Guadalajara launches World Cup campaign amid cartel concerns

The arrival of the FIFA World Cup is an opportunity for Guadalajara, Mexico’s second-largest city, “to shine on the international stage." Getty Images

The arrival of the FIFA World Cup is an opportunity for Guadalajara, Mexico’s second-largest city, “to shine on the international stage,” and the Jalisco state government “launched an upbeat campaign highlighting the municipality where games will be played: ‘Zapopan, the heart of soccer,’” according to Steve Fisher of the L.A. TIMES. Families searching for their loved ones responded with, “Zapopan, the heart of clandestine graves.” According to statistics compiled by the state of Jalisco, between 2018 and March 2026, “1,907 bodies were found in Guadalajara and surrounding cities.” Tourists and tourist sites are “rarely touched by cartel violence in Mexico.” However, critics say that the graves are “an embarrassment for state and city administrators.” The graves, and the “potential discovery of more, worried” Mexican President Claudia Sheinbaum. One Mexican official said that Sheinbaum “feared” that FIFA “might move the Mexico games to the United States or Canada” because of the violence. In February, Mexican special forces killed Jalisco Cartel leader Nemesio Oseguera Cervantes, leading to unrest.
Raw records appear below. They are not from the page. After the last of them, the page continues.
Relaxed structures from a DFT study of N on O's site in amorphous InGaZnO4 (cooled at 3 K/ps)

They can include metastable forms and reference structures, such as a clean host or a free molecule. Learned potentials proposed many of the starting structures, and made any amorphous part.

A periodic cell (Ga24In24NO95Zn24, charge +1), relaxed in r2SCAN:
168
Lattice="12.899 0 0 0 12.899 0 0 0 12.899" pbc="T T T"
O 11.228 3.4 0
O 5.152 3.822 0.226
O 7.834 4.562 0.185
O 5.404 6.582 0.198
O 1.777 2.911 0.255
O 2.249 7.742 0.519
O 10.979 8.623 0.538
O 8.035 8.049 0.599
O 0.208 5.274 0.75
O 8.622 10.965 0.789
Ga 9.662 7.349 0.899
Ga 6.254 5.113 1.004
Zn 2.097 0.921 1.069
O 6.904 1.728 1.144
Ga 5.208 1.099 1.206
Zn 3.489 3.541 1.189
In 4.369 8.355 1.156
O 3.308 10.264 1.187
In 8.425 0.211 1.338
In 9.75 4.269 1.321
Zn 1.472 9.593 1.264
In 12.863 3.303 1.427
Zn 10.338 10.211 1.456
O 5.295 12.156 1.551
Ga 11.572 0.212 1.724
In 1.695 6.213 1.827
Zn 7.556 9.503 1.926
O 3.704 1.768 2.016
O 0.211 1.263 2.055
O 10.14 1.282 2.13
Ga 3.772 11.507 2.432
O 9.774 6.346 2.468
O 2.821 4.655 2.588
O 5.798 9.03 2.617
O 11.27 11.494 2.55
O 2.252 12.504 2.73
O 11.423 4.008 2.808
O 6.158 5.449 2.785
O 3.349 7.355 2.838
O 8.621 3.684 2.949
O 9.243 9.476 3.036
O 1.178 9.494 3.132
O 8.082 12.274 3.218
Zn 11.643 5.89 3.333
O 0.552 6.719 3.49
Ga 1.122 0.752 3.674
Zn 10.164 2.446 3.722
O 5.656 1.455 3.799
In 8.011 5.518 3.786
In 4.27 5.695 3.792
Zn 7.206 2.57 3.857
Zn 6.334 12.531 4.027
O 1.957 2.301 4.061
Ga 2.019 8.064 4.083
O 4.649 11.293 4.085
In 9.736 11.342 4.092
Ga 3.884 1.989 4.173
Zn 9.974 8.159 4.181
Ga 5.095 9.4 4.265
In 0.177 10.46 4.646
O 12.8 12.618 4.558
Zn 1.934 4.103 4.81
O 4.052 3.726 4.91
O 8.71 1.955 5.027
O 11.187 6.859 5.029
O 8.436 7.088 5.029
O 3.474 8.902 4.964
O 11.055 9.906 5.091
O 11.521 2.189 5.172
O 7.212 4.134 5.203
O 2.389 6.065 5.321
O 6.379 9.249 5.541
Zn 3.355 11.824 5.514
O 5.225 6.286 5.556
O 3.507 0.817 5.687
O 0.943 8.543 5.717
O 7.173 12.278 5.798
Ga 11.831 0.535 5.923
In 0.215 6.604 5.894
O 10.159 12.558 5.878
Zn 5.562 4.221 6.034
O 0.352 4.48 5.98
Zn 6.733 7.424 6.048
O 1.584 11.126 6.137
Ga 8.518 0.546 6.18
Ga 11.666 3.622 6.249
Zn 9.744 6.548 6.413
Zn 8.437 3.405 6.496
O 10.094 4.61 6.46
In 2.616 9.31 6.873
In 6.316 10.795 6.908
In 3.625 5.978 7.007
Zn 10.944 9.561 6.952
O 4.19 10.837 7.001
O 1.104 1.82 7.307
Ga 2.954 1.289 7.389
N 0.044 0.767 7.518
O 7.894 1.577 7.605
O 5.203 4.749 7.836
O 7.495 6.894 7.754
O 10.249 7.955 7.798
O 12.839 6.399 8.015
O 3.453 7.752 7.982
O 4.498 2.064 8.1
O 11.756 3.402 8.139
O 11.79 10.814 8.068
In 0.847 11.776 8.112
O 7.785 10.137 8.232
O 2.705 4.508 8.277
O 8.338 4.105 8.443
Zn 6.136 1.048 8.504
In 0.673 4.463 8.453
Zn 10.256 4.64 8.545
O 5.798 12.061 8.711
O 2.191 10.29 8.809
O 2.803 12.896 8.757
Zn 11.814 1.551 8.931
In 8.49 8.251 8.927
Ga 3.994 11.288 8.867
Ga 4.208 3.603 9.109
In 6.7 5.482 9.111
Zn 11.673 7.321 9.232
Ga 8.504 2.455 9.3
O 5.088 9.713 9.38
O 9.961 1.344 9.614
Ga 4.183 8.145 9.626
Ga 6.73 10.567 9.736
Ga 11.29 10.775 9.842
O 10.671 5.682 10.1
O 7.11 1.573 10.189
O 5.317 6.88 10.284
O 0.103 11.569 10.327
O 3.047 2.725 10.434
O 5.608 4.069 10.362
O 11.376 8.967 10.353
O 0.467 4.283 10.543
O 7.953 6.459 10.57
O 9.788 11.427 10.587
Zn 8.443 0.019 10.66
O 12.48 1.575 10.745
O 7.808 9.152 10.666
O 2.745 8.38 10.769
In 3.267 0.715 10.88
In 1.892 10.322 10.943
O 3.665 11.481 10.852
O 8.965 3.447 11.01
O 6.992 11.613 11.241
Ga 9.098 5.259 11.28
O 0.11 7.12 11.44
Ga 1.921 3.729 11.485
Ga 0.064 0.046 11.614
Zn 4.703 5.322 11.595
In 10.571 1.812 11.685
O 2.762 5.399 11.735
Ga 1.951 7.051 11.731
In 12.034 5.243 11.81
In 6.699 7.777 11.841
Zn 8.645 10.473 11.864
Ga 12.149 8.673 12.014
In 7.02 2.653 12.07
O 1.778 0.069 12.257
O 4.837 0.723 12.268
O 8.766 1.019 12.333
In 5.197 11.404 12.407
O 5.47 9.348 12.547
O 0.554 9.886 12.493
O 10.156 5.9 12.706
O 11.567 0.045 12.799

A periodic cell (Ga24In24NO95Zn24, charge +1), relaxed in HSE06:
168
Lattice="12.899 0 0 0 12.899 0 0 0 12.899" pbc="T T T"
O 11.22 3.41 0.006
O 5.157 3.823 0.231
O 7.84 4.535 0.23
O 5.428 6.58 0.208
O 1.762 2.931 0.271
O 2.272 7.724 0.524
O 10.977 8.627 0.529
O 8.05 8.077 0.566
O 0.199 5.28 0.782
O 8.631 10.978 0.776
Ga 9.66 7.355 0.885
Ga 6.253 5.101 1.016
Zn 2.095 0.933 1.068
Ga 5.194 1.076 1.13
O 6.897 1.679 1.103
Zn 3.496 3.53 1.203
In 4.386 8.35 1.168
O 3.319 10.234 1.227
In 8.436 0.203 1.341
In 9.749 4.284 1.332
Zn 1.488 9.589 1.26
In 12.848 3.304 1.421
Zn 10.336 10.217 1.453
O 5.28 12.144 1.507
Ga 11.572 0.225 1.727
In 1.709 6.208 1.83
Zn 7.566 9.508 1.919
O 3.725 1.749 1.985
O 0.206 1.277 2.067
O 10.135 1.275 2.144
Ga 3.781 11.516 2.423
O 9.77 6.359 2.455
O 11.261 11.509 2.544
O 2.842 4.67 2.587
O 5.81 9.023 2.62
O 2.257 12.503 2.722
O 11.419 4.011 2.797
O 6.157 5.452 2.795
O 3.355 7.359 2.844
O 8.63 3.698 2.963
O 9.248 9.489 3.037
O 1.141 9.494 3.127
O 8.092 12.273 3.217
Zn 11.66 5.894 3.313
O 0.575 6.721 3.484
Ga 1.134 0.748 3.668
Zn 10.164 2.449 3.733
O 5.667 1.47 3.825
In 8.001 5.518 3.788
In 4.265 5.704 3.799
Zn 7.214 2.586 3.895
Zn 6.347 12.548 4.034
O 1.989 2.281 4.06
Ga 2.019 8.088 4.063
O 4.662 11.303 4.07
In 9.747 11.351 4.081
Ga 3.904 1.983 4.199
Zn 9.967 8.155 4.168
Ga 5.099 9.414 4.256
In 0.177 10.459 4.65
O 12.813 12.619 4.558
Zn 1.952 4.091 4.818
O 4.059 3.726 4.908
O 3.468 8.937 4.941
O 11.21 6.867 5.008
O 8.446 7.072 5.034
O 8.713 1.962 5.056
O 11.062 9.923 5.091
O 11.513 2.189 5.199
O 7.231 4.152 5.225
O 2.405 6.056 5.334
O 5.218 6.29 5.549
O 6.365 9.259 5.546
Zn 3.359 11.811 5.506
O 3.526 0.801 5.699
O 0.96 8.534 5.707
O 7.173 12.282 5.81
Ga 11.832 0.527 5.918
In 0.239 6.603 5.868
O 10.153 12.56 5.865
Zn 5.566 4.241 6.024
O 0.357 4.496 5.95
Zn 6.73 7.429 6.042
O 1.58 11.113 6.13
Ga 8.517 0.545 6.193
Ga 11.703 3.621 6.266
Zn 9.791 6.54 6.384
Zn 8.455 3.414 6.512
O 10.128 4.608 6.492
In 2.622 9.305 6.858
In 6.303 10.808 6.902
In 3.629 5.982 7.011
Zn 10.918 9.576 6.951
O 4.186 10.83 7.003
O 1.103 1.747 7.252
Ga 2.952 1.258 7.392
N 0.05 0.744 7.505
O 7.895 1.562 7.628
O 5.183 4.745 7.826
O 7.418 6.905 7.778
O 10.208 7.964 7.794
O 12.823 6.431 7.993
O 3.46 7.757 7.968
O 4.471 2.055 8.123
O 11.817 3.421 8.15
O 11.778 10.804 8.08
In 0.829 11.756 8.095
O 7.756 10.144 8.223
O 2.687 4.544 8.301
Zn 6.128 1.052 8.534
O 8.346 4.1 8.459
In 0.671 4.548 8.504
Zn 10.273 4.614 8.556
O 5.777 12.059 8.714
O 2.167 10.281 8.785
O 2.792 12.877 8.762
Zn 11.849 1.565 8.933
In 8.438 8.257 8.893
Ga 3.979 11.278 8.866
Ga 4.178 3.605 9.108
In 6.67 5.475 9.118
Zn 11.638 7.337 9.216
Ga 8.505 2.449 9.306
O 5.068 9.714 9.386
O 9.983 1.377 9.621
Ga 4.174 8.14 9.62
Ga 6.709 10.566 9.727
Ga 11.288 10.772 9.851
O 10.686 5.681 10.102
O 7.124 1.584 10.219
O 5.566 4.087 10.338
O 5.306 6.891 10.296
O 0.096 11.565 10.331
O 3.016 2.712 10.433
O 11.398 8.97 10.36
O 0.459 4.302 10.574
O 7.931 6.435 10.575
O 7.787 9.136 10.64
O 9.782 11.417 10.586
Zn 8.448 0.017 10.687
O 2.716 8.359 10.739
O 12.488 1.571 10.752
O 3.624 11.456 10.848
In 3.237 0.701 10.863
In 1.871 10.293 10.906
O 8.97 3.461 11.023
O 6.981 11.599 11.233
Ga 9.121 5.273 11.252
Ga 1.918 3.725 11.495
O 0.114 7.114 11.473
Ga 0.066 0.041 11.615
Zn 4.702 5.317 11.611
In 10.594 1.823 11.681
O 2.757 5.393 11.742
Ga 1.956 7.046 11.74
In 12.037 5.257 11.841
In 6.69 7.774 11.833
Zn 8.625 10.454 11.852
Ga 12.158 8.67 12.019
In 7.114 2.656 12.101
O 4.803 0.671 12.224
O 1.77 0.093 12.255
O 8.805 1.029 12.345
In 5.174 11.382 12.378
O 5.456 9.337 12.543
O 0.573 9.87 12.48
O 10.148 5.901 12.7
O 11.58 0.062 12.806

A periodic cell (Ga24In24NO95Zn24, net moment 1 μB), relaxed in r2SCAN:
168
Lattice="12.899 0 0 0 12.899 0 0 0 12.899" pbc="T T T"
O 11.219 3.413 0.026
O 5.197 3.821 0.225
O 7.837 4.628 0.235
O 5.424 6.616 0.209
O 1.773 2.873 0.28
O 2.244 7.779 0.52
O 8.043 8.14 0.519
O 10.989 8.592 0.514
O 0.224 5.255 0.779
O 8.652 10.966 0.751
Ga 9.622 7.367 0.893
Zn 2.068 0.893 1.05
Ga 6.239 5.141 1.042
O 6.897 1.704 1.115
O 3.296 10.279 1.149
Ga 5.205 1.076 1.25
Zn 3.531 3.502 1.151
In 4.372 8.364 1.153
Zn 1.459 9.611 1.201
In 8.401 0.182 1.337
In 12.866 3.283 1.437
In 9.752 4.358 1.362
Zn 10.361 10.187 1.393
O 5.29 12.131 1.572
Ga 11.553 0.175 1.727
In 1.752 6.194 1.799
Zn 7.553 9.548 1.893
O 3.666 1.737 2.007
O 0.178 1.244 2.054
O 10.105 1.196 2.175
Ga 3.731 11.504 2.42
O 2.924 4.67 2.481
O 9.604 6.368 2.456
O 11.272 11.439 2.527
O 5.798 9.069 2.592
O 2.203 12.489 2.719
O 11.392 3.964 2.792
O 6.095 5.446 2.823
O 8.602 3.667 2.945
O 3.371 7.362 2.851
O 9.265 9.376 2.961
O 1.17 9.572 3.078
O 8.004 12.122 3.171
O 0.715 6.748 3.521
Ga 1.075 0.739 3.675
O 5.635 1.435 3.674
Zn 10.1 2.424 3.709
Zn 11.971 5.558 3.684
Zn 7.157 2.581 3.842
In 7.958 5.509 3.778
In 4.168 5.636 3.87
Zn 9.995 7.961 4.009
Ga 1.994 8.154 3.992
In 9.686 11.211 4.026
Zn 6.274 12.5 3.96
Ga 3.866 1.984 4.12
O 1.937 2.26 4.088
O 4.585 11.284 4.078
Ga 5.075 9.4 4.241
O 12.716 12.618 4.534
In 0.151 10.486 4.61
O 4.094 3.671 4.9
O 3.462 8.877 4.941
O 8.631 1.921 4.996
O 11.259 6.859 5.013
O 11.076 9.882 5.044
O 8.448 7.048 5.052
O 11.393 2.116 5.205
O 7.214 4.125 5.215
O 0.005 4.552 5.35
Zn 1.907 3.778 5.382
O 6.371 9.251 5.508
Zn 3.359 11.921 5.536
O 5.192 6.28 5.585
O 3.587 0.89 5.723
O 2.359 5.777 5.659
O 0.954 8.552 5.702
Ga 11.58 0.413 5.842
O 6.953 12.371 5.801
O 9.942 12.43 5.78
Zn 5.557 4.213 6.037
In 0.339 6.576 5.958
Relaxed structures from a DFT study of a Si vacancy near the interface of SiO2 on Si(001) (model 3)

They can include metastable forms and reference structures, such as a clean host or a free molecule. Learned potentials proposed many of the starting structures, and made any amorphous part.

A periodic cell (H6O69Si132, charge +2), relaxed in r2SCAN:
207
Lattice="10.8886 0 0 0 10.8886 0 0.5359 0.1607 30.0152" pbc="T T T"
O 2.845 8.103 0.177
H 2.537 1.661 0.319
O 8.36 2.618 0.257
Si 4.42 4.078 0.597
Si 1.682 7.029 0.624
Si 7.278 1.479 0.75
Si 7.581 7.315 0.718
Si 3.946 9.212 0.704
Si 9.516 3.66 0.795
Si 9.24 9.081 0.782
Si 1.429 0.97 0.979
Si 2.849 5.354 1.886
Si 8.359 5.415 1.918
Si 5.685 8.139 1.91
Si 5.643 2.653 2.01
Si 0.148 8.104 2.068
Si 8.333 10.797 2.122
Si 0.141 2.529 2.165
Si 2.81 10.511 2.339
Si 4.473 6.526 3.084
Si 1.516 4.037 3.349
Si 6.966 4.086 3.319
Si 4.202 1.287 3.353
Si 9.684 6.693 3.37
Si 6.879 9.507 3.428
Si 9.691 1.214 3.511
Si 1.483 9.121 3.776
Si 2.876 2.692 4.711
Si 0.206 5.447 4.727
Si 8.314 8.13 4.702
Si 5.589 0.031 4.766
Si 8.339 2.724 4.751
Si 5.605 5.42 4.771
Si 0.161 10.761 4.882
Si 1.532 7.067 5.827
Si 1.501 1.36 6.105
Si 6.946 1.423 6.127
Si 4.192 4.091 6.08
Si 9.715 4.088 6.093
Si 6.974 6.802 6.094
Si 9.585 9.499 6.164
Si 4.359 9.688 6.287
Si 2.853 5.612 7.306
Si 8.331 5.429 7.443
Si 0.143 8.166 7.417
Si 0.148 2.724 7.466
Si 5.563 2.766 7.465
Si 5.589 8.126 7.475
Si 2.812 10.902 7.503
Si 8.273 10.927 7.487
Si 1.512 4.171 8.726
Si 4.224 1.404 8.818
Si 9.664 1.38 8.848
Si 6.956 4.101 8.823
Si 4.198 6.819 8.833
Si 9.695 6.787 8.789
Si 1.462 9.513 8.831
Si 6.908 9.583 8.837
Si 2.858 2.797 10.135
Si 8.3 8.156 10.114
Si 8.291 2.738 10.21
Si 11.038 5.437 10.157
Si 5.59 5.457 10.175
Si 2.84 8.191 10.199
Si 5.533 10.935 10.19
Si 11.017 10.891 10.194
Si 1.518 1.396 11.501
Si 4.247 4.1 11.544
Si 1.5 6.777 11.534
Si 6.961 6.827 11.526
Si 9.617 9.514 11.5
Si 4.179 9.595 11.55
Si 6.878 1.409 11.565
Si 9.681 4.103 11.55
Si 10.951 8.096 12.835
Si 5.583 8.23 12.825
Si 8.206 10.847 12.824
Si 2.844 0.071 12.948
Si 11.058 2.723 12.869
Si 2.907 5.458 12.905
Si 8.32 5.469 12.919
Si 5.556 2.783 12.998
Si 9.59 1.327 14.072
Si 1.421 9.461 14.121
Si 1.562 4.065 14.243
Si 4.285 6.899 14.214
Si 6.965 4.176 14.348
Si 9.654 6.807 14.34
Si 6.884 9.531 14.274
Si 4.197 1.426 14.399
Si 10.875 10.766 15.394
Si 8.375 2.692 15.535
Si 2.812 8.194 15.51
Si 11.094 5.401 15.594
Si 5.767 5.77 15.663
Si 8.256 8.202 15.659
Si 5.571 10.908 15.686
Si 3.037 2.982 15.786
O 1.056 0.912 16.082
Si 10.104 3.66 16.794
Si 7.255 1.168 16.934
Si 4.213 4.646 16.89
Si 1.781 6.584 16.89
Si 3.991 9.641 16.901
Si 9.397 9.774 16.928
Si 0.806 2.01 17.255
O 2.323 2.612 17.268
Si 6.911 7.14 17.277
O 3.01 5.637 17.418
O 8.337 10.925 17.434
H 3.069 10.58 17.598
O 6.736 2.02 18.218
O 5.009 4.037 18.165
H 9.69 4.048 18.152
O 1.064 7.24 18.188
O 9.981 9.013 18.251
Si 5.37 8.546 18.404
O 11.146 1.188 18.533
Si 6.306 3.423 18.906
O 7.555 4.468 18.909
O 9.558 6.451 18.949
Si 10.615 7.691 18.967
Si 7.988 6.029 19.156
O 5.981 9.834 19.237
O 4.779 7.514 19.539
Si 10.908 1.23 20.138
O 5.851 3.129 20.406
O 9.329 1.186 20.544
O 11.052 8.124 20.457
O 0.685 2.609 20.614
O 7.726 6.321 20.741
Si 5.653 10.407 20.731
O 0.701 10.772 20.743
O 4.667 0.794 20.757
O 3.264 2.969 21.018
Si 4.719 2.339 21.245
Si 4.568 7.665 21.151
O 1.588 4.968 21.373
Si 10.941 9.437 21.402
O 7.041 10.89 21.374
Si 1.777 3.349 21.54
O 3.04 7.266 21.485
O 4.927 9.201 21.542
O 9.358 9.701 21.647
Si 8.596 0.24 21.654
O 5.525 6.68 21.995
Si 7.018 6.103 22.195
Si 2.321 6.07 22.304
O 6.994 4.542 22.65
O 5.218 2.504 22.779
O 0.796 9.168 22.8
O 1.48 2.819 23.033
O 8.735 0.913 23.109
O 3.467 5.239 23.095
O 1.328 6.681 23.416
O 7.727 6.949 23.384
Si 6.211 3.484 23.609
H 1.948 3.2 23.783
Si 0.673 8.053 23.959
O 10.027 7.761 24.294
Si 8.066 1.178 24.546
O 7.205 2.548 24.475
Si 3.904 5.086 24.628
O 5.335 4.353 24.663
Si 8.594 7.213 24.724
O 7.143 10.789 24.986
O 2.739 4.143 25.266
O 1.396 8.584 25.289
O 3.987 6.518 25.358
O 8.757 5.806 25.539
O 9.277 1.384 25.602
O 7.946 8.343 25.705
O 5.419 8.754 25.679
H 2.875 10.572 25.838
Si 6.84 9.507 25.935
O 0.733 2.659 26.139
Si 4.523 7.613 26.417
Si 2.18 9.42 26.42
Si 2.017 3.532 26.567
Si 10.148 2.206 26.67
O 9.364 3.589 27.025
Si 8.978 5.168 27.004
O 3.264 8.386 27.086
O 3.086 2.577 27.316
O 5.305 4.11 27.406
O 1.636 4.772 27.534
Relaxed surfaces of SnTa4Nb4O21 (P2/c)

Miller indices refer to the conventional cell with roughly a = 27.2 Å, b = 4.9 Å, c = 5.6 Å, beta = 91.8°. A slab's termination, or an adsorbate's site, needn't be the most stable one. Unless it was free, the lattice is the bulk crystal's, which may come from another functional.

A (100) slab (8 Nb, 42 O, 2 Sn and 8 Ta atoms), relaxed in r2SCAN with the first 40 atoms held:
60
Lattice="4.8806 0 0 0 5.5554 0 0 0 41.0365" pbc="T T F"
O 0.4 2.728 12.446
O 4.481 5.506 12.446
O 2.661 1.816 13.662
O 2.22 4.593 13.662
Nb 3.704 0.374 14.112
Nb 1.177 3.152 14.112
O 0.331 1.309 14.941
O 4.549 4.086 14.941
O 2.759 0.2 16.037
O 2.121 2.978 16.037
Ta 1.24 1.185 16.854
Ta 3.641 3.963 16.854
O 4.632 2.461 17.228
O 0.248 5.239 17.228
O 1.934 1.529 18.6
O 2.947 4.307 18.6
O 4.61 0.64 19.959
O 0.271 3.418 19.959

FIFA officials “met with the Mexican government to review security for the Guadalajara matches.” U.S. law enforcement has been “advising Mexico on counter-terrorism methods.” Despite the preparations and the buzz among the nation’s “vast population of soccer fans,” World Cup fever “has not caught on among families of the disappeared and the search teams that each week fan out across Guadalajara, looking for new graves” (L.A. TIMES, 5/17).